Trigger-Dominance Collapse
Novel technique introduced
Training-data poisoning attacks can induce targeted, undetectable failure in deep neural networks by corrupting a vanishingly small fraction of training labels. We demonstrate this on acoustic vehicle classification using the MELAUDIS urban intersection dataset (approx. 9,600 audio clips, 6 classes): a compact 2-D convolutional neural network (CNN) trained on log-mel spectrograms achieves 95.7% Attack Success Rate (ASR) -- the fraction of target-class test samples misclassified under the attack -- on a Truck-to-Car label-flipping attack at just p=0.5% corruption (48 records), with zero detectable change in aggregate accuracy (87.6% baseline; 95% CI: 88-100%, n=3 seeds). We prove this stealth is structural: the maximum accuracy drop from a complete targeted attack is bounded above by the minority class fraction (beta). For real-world class imbalances (Truck approx. 3%), this bound falls below training-run noise, making aggregate accuracy monitoring provably insufficient regardless of architecture or attack method. A companion backdoor trigger attack reveals a novel trigger-dominance collapse: when the target class is a dataset minority, the spectrogram patch trigger becomes functionally redundant--clean ASR equals triggered ASR, and the attack degenerates to pure label flipping. We formalize the ML training pipeline as an attack surface and propose a trust-minimized defense combining content-addressed artifact hashing, Merkle-tree dataset commitment, and post-quantum digital signatures (ML-DSA-65/CRYSTALS-Dilithium3, NIST FIPS 204) for cryptographically verifiable data provenance.
Key Contributions
- Demonstrates 95.7% targeted ASR at p=0.5% label corruption on acoustic vehicle CNN with statistically undetectable accuracy change, and proves the maximum detectable accuracy drop is bounded by the minority class fraction β.

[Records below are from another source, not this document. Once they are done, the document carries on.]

bare TiN(100), reaction [C2H6N]* + MoCp2H2 → H* + [C2H6N]MoH(C5H5)2 (MoCp2H2 = bis(cyclopentadienyl)dihydridomolybdenum) at a full inhibitor layer of bis(dimethylamino)dimethylsilane (bound by SiMe2(NMe2)2 → SiC4H12N* + C2H6N*; 1.1 per nm²), 1.78 nm² cell | rev-vdW-DF2//r2SCAN+rVV10 (remark: not checked against measurements; from a constrained structure, not a true saddle; the true top may be higher) | transition-state energy relative to the separated reactants 2.34 eV
amorphous Al2O3 with 7.2 OH/nm², reaction O-H* + AlMe3 → O-AlMe2* + CH4 (AlMe3 = trimethylaluminium), simulation cell cross-section 1.11 nm² | HSE06-D3(BJ)//r2SCAN+rVV10 (remark: r2SCAN+rVV10 missed its lab check on barriers; a lower path may exist; one patch of a glass that a learned potential made; the slab has a lower form) | transition-state energy relative to the separated reactants -1.45 eV
bare Ru(0001) surface, reaction HfCp(NMe2)3 → C11H22HfN3* + H* (by C-H scission; HfCp(NMe2)3 = (cyclopentadienyl)tris(dimethylamido)hafnium) at a full inhibitor layer of butanal (bound by butanal → C4H7O* + ½ H2; 3.8 per nm²), simulation cell cross-section 1.57 nm² | optB88-vdW//r2SCAN+rVV10 (remark: not checked against measurements; an unconfirmed saddle) | transition-state energy relative to the separated reactants 0.21 eV | activation energy from the adsorbed state 1.17 eV | transition-state energy difference between the inhibited and uninhibited surfaces (inhibited − uninhibited, each at its best site) 2.38 eV
bare Mo(110) surface, reaction C6H17N2Si* + H2O → SiMe2(NMe2)2 + OH* at a full inhibitor layer of bis(dimethylamino)dimethylsilane (bound by SiMe2(NMe2)2 → SiC6H17N2* + ½ H2; 2.0 per nm²), simulation cell cross-section 1.54 nm² | optB88-vdW//r2SCAN+rVV10 (remark: r2SCAN+rVV10 missed its lab check on layers' densities and losses) | transition-state energy relative to the separated reactants 0.30 eV
bare W(110) surface, reaction [S]* + SiH3(NiPr2) → NiPr2* + [S]SiH3 (SiH3(NiPr2) = (diisopropylamino)silane) at a full inhibitor layer of butanethiol (bound by BuSH → C4H9* + S* + ½ H2; 2.7 per nm²), simulation cell cross-section 1.48 nm² | rev-vdW-DF2//r2SCAN+rVV10 (remark: not checked against measurements; from a constrained structure, not a true saddle) | transition-state energy relative to the separated reactants 2.97 eV | activation energy from the adsorbed state 4.15 eV
amorphous Si3N4 with 4.3 NH2 and 4.3 NH per nm², reaction WF6 → WF5* + F* at a full inhibitor layer of acetic acid (bound by AcOH + NH2* → C2H3O2* + NH3; 4.3 per nm²), less one molecule per cell,, 1.16 nm² cell | rev-vdW-DF2//r2SCAN+rVV10 (remark: not checked against measurements; its edge-sharing tetrahedra may be unusually reactive; one patch of a glass that a learned potential made; the slab has a lower form) | transition-state energy relative to the separated reactants 0.12 eV | activation energy from the adsorbed state 0.60 eV | transition-state energy difference between the inhibited and uninhibited surfaces (inhibited − uninhibited, each at its best site) 0.44 eV | energy change of reaction from isolated reactants to adsorbed products -0.80 eV
amorphous SiO2 with 4.1 OH per nm², reaction O-[C5H13O2Si]* + Ru(EtCp)(dmpd) → O-Ru(EtCp)* + [C5H13O2Si]dmpd (Ru(EtCp)(dmpd) = (2,4-dimethylpentadienyl)(ethylcyclopentadienyl)ruthenium) at a full inhibitor layer of trimethoxy(propyl)silane (bound by Si(nPr)(OMe)3 + H* → SiC5H13O2* + CH4O; 2.8 per nm²), 1.45 nm² cell | r2SCAN+rVV10 (remark: not checked against measurements; a structure isn't fully relaxed; from a constrained structure, not a true saddle; one patch of a glass that a learned potential made; the slab has a lower form) | transition-state energy relative to the separated reactants 4.86 eV | activation energy from the adsorbed state 5.50 eV
bare Cu(111) surface, reaction MoO2Cl2 → MoO2Cl* + Cl* at a full inhibitor layer of acetic acid (bound by AcOH → C2H3O2* + ½ H2; 6.7 per nm²), less one molecule per cell,, simulation cell cross-section 1.48 nm² | r2SCAN+rVV10 (remark: not checked against measurements; from a constrained structure, not a true saddle; the inhibitors move aside, over an unknown barrier; the top may be a constrained point on the way into the layer) | transition-state energy relative to the separated reactants -0.99 eV | transition-state energy difference between the inhibited and uninhibited surfaces (inhibited − uninhibited, each at its best site) 0.38 eV
amorphous HfO2 with 6.7 OH/nm², reaction [C5H7O2]* + HfCp2Me2 → Me* + [C5H7O2]Hf(C5H5)2Me* (HfCp2Me2 = bis(cyclopentadienyl)dimethylhafnium) at a full inhibitor layer of acetylacetone (enol) (bound by Hacac + OH* → C5H7O2* + H2O; 3.3 per nm²), simulation cell cross-section 1.19 nm² | ωB97M-V//r2SCAN+rVV10 (remark: not checked against measurements; a higher saddle may lie on the way; an unconfirmed saddle; one patch of a glass that a learned potential made) | transition-state energy relative to the separated reactants 1.01 eV | activation energy from the adsorbed state 1.77 eV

- Discovers 'trigger-dominance collapse': for minority-class targets, spectrogram-patch backdoor triggers become functionally redundant and the attack degenerates to pure label-flipping regardless of trigger presence.
- Proposes a trust-minimized pipeline defense combining content-addressed artifact hashing, Merkle-tree dataset commitment, and post-quantum digital signatures (ML-DSA-65/CRYSTALS-Dilithium3) for cryptographically verifiable data provenance.
🛡️ Threat Analysis
Primary contribution is a targeted label-flipping attack corrupting training labels (Truck→Car) at p=0.5%, with a formal proof that accuracy-based detection is provably insufficient when target class fraction β is small.
Secondary contribution demonstrates a spectrogram-patch backdoor trigger attack (BadNets-style) and discovers 'trigger-dominance collapse' — when the target is a minority class, clean ASR equals triggered ASR and the backdoor degenerates to pure label-flipping, a novel interaction between backdoor behavior and dataset statistics.